It also it just a good motivational read (I imagine especially so if you are on leave, or just returned to work!) that you are not alone, and other moms are having similar struggles. There are also a couple funny horror stories that put your own work-related issues into perspective. And part of her approach is just to help you make peace with your situation and the choices offered to you.
There are some parts that are overwhelming or not a good fit. There is a strange section on skincare that felt a little too women's magazine to me (though the author was the editor of Glamour). A couple of the stories or interviews seemed a little shoe-horned in as a tip towards diversity, but their inclusion is better than not having working-class mother's voices heard at all.

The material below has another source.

DFT results

At the r2SCAN+rVV10 level, a C atom (bonded to 2 O, and to O of the surface) of intact adsorbed CO2 on clean a-InGaZnO$_4$ slab (coverage = 0.86/nm2) (remark: one small patch, and a learned potential made the glass; a bond of the surface opens) shows a min. C-O bond distance of 1.26 Å, a d$_{max}$(C–O) of 1.31 Å, an interatomic distance of the C-O bond (adsorbate to substrate) of 1.30 Å and a height along the surface normal, measured from the adsorbate-free slab's topmost heavy atom of 0.1 Å. According to r2SCAN+rVV10, a C atom (in C2F3O2; bonded to 2 O and C) of reacted CF3COOH (split into C2F3O2 (on Si) and H (on N)) on amorphous Si3N4 with 4.3 NH2 and 4.3 NH per nm² (coverage 0.86 per nm²) (remark: one small patch, and a learned potential made the glass; the surface is metastable, as it has a lower form; other products may be lower) has a min. C-O bond distance of 1.20 Å, a d$_{max}$(C–O) of 1.31 Å, a bond length d(C-C) of 1.55 Å and a height along the surface normal, measured from the adsorbate-free slab's topmost heavy atom of 1.0 Å. According to r2SCAN+rVV10, a C atom (in C2H3O2; bonded to 2 O and C) of reacted acetic acid (split into C2H3O2 (on Si) and H (on O)) on dried amorphous SiO2, with strained, exposed Si and 1.4 free OH per nm² (coverage 0.69 per nm²) (remark: one small patch, and a learned potential made the glass; the surface is metastable, as it has a lower form; other products may be lower) has a min. C-O bond distance of 1.21 Å, a d$_{max}$(C–O) of 1.36 Å, a bond length d(C-C) of 1.49 Å and a height along the surface normal, measured from the adsorbate-free slab's topmost heavy atom of 1.0 Å. According to r2SCAN+rVV10, a C atom (bonded to 2 O and C, and to Rh of the surface) of intact adsorbed CF3COOH on bare (111)-oriented rhodium surface (coverage = 1.01/nm2) has a min. C-O bond distance of 1.32 Å, a d$_{max}$(C–O) of 1.48 Å, a bond length d(C-C) of 1.54 Å, an interatomic distance of the C-Rh bond (adsorbate to substrate) of 2.06 Å and a height along the surface normal, measured from the adsorbate-free slab's topmost heavy atom of 2.0 Å.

One of the best parts is her championing of the next generation of working moms. That being present and vocal about working while managing a baby/family, and the challenges that come along with it, pave the way for better situations for those who follow us. If there is one lasting lesson from the book, it is don't be ashamed for being a mother. Certainly something we all occasionally need reminding of in the office.
Some of my favorite parts of the book included:
(1) The checklist on how to pick a childcare provider and how to decide whether to go with a nanny or a daycare, based on your emotional needs and the logistics of your everyday life, rather than just on what the caregiver or center ostensibly provides.
(2) I found the practical tips on how to look well-rested (even when you're not) — I learned a few new tricks about how to get ready in under 5 minutes in the morning.
(3) The emotionally relevant and most important question: ask your friends not if you "look like yourself," but if you "seem like yourself," because the transition to becoming a working mother is such a huge, huge thing, and it's important we stay attuned not just to our physical selves, but our overall well-being.
In all, highly recommend this and have sent this to many of my friends who are becoming parents for the first time!
I would also STRONGLY recommend it if you are thinking about starting a family or even well after you feel you have mastered "work-life" balance.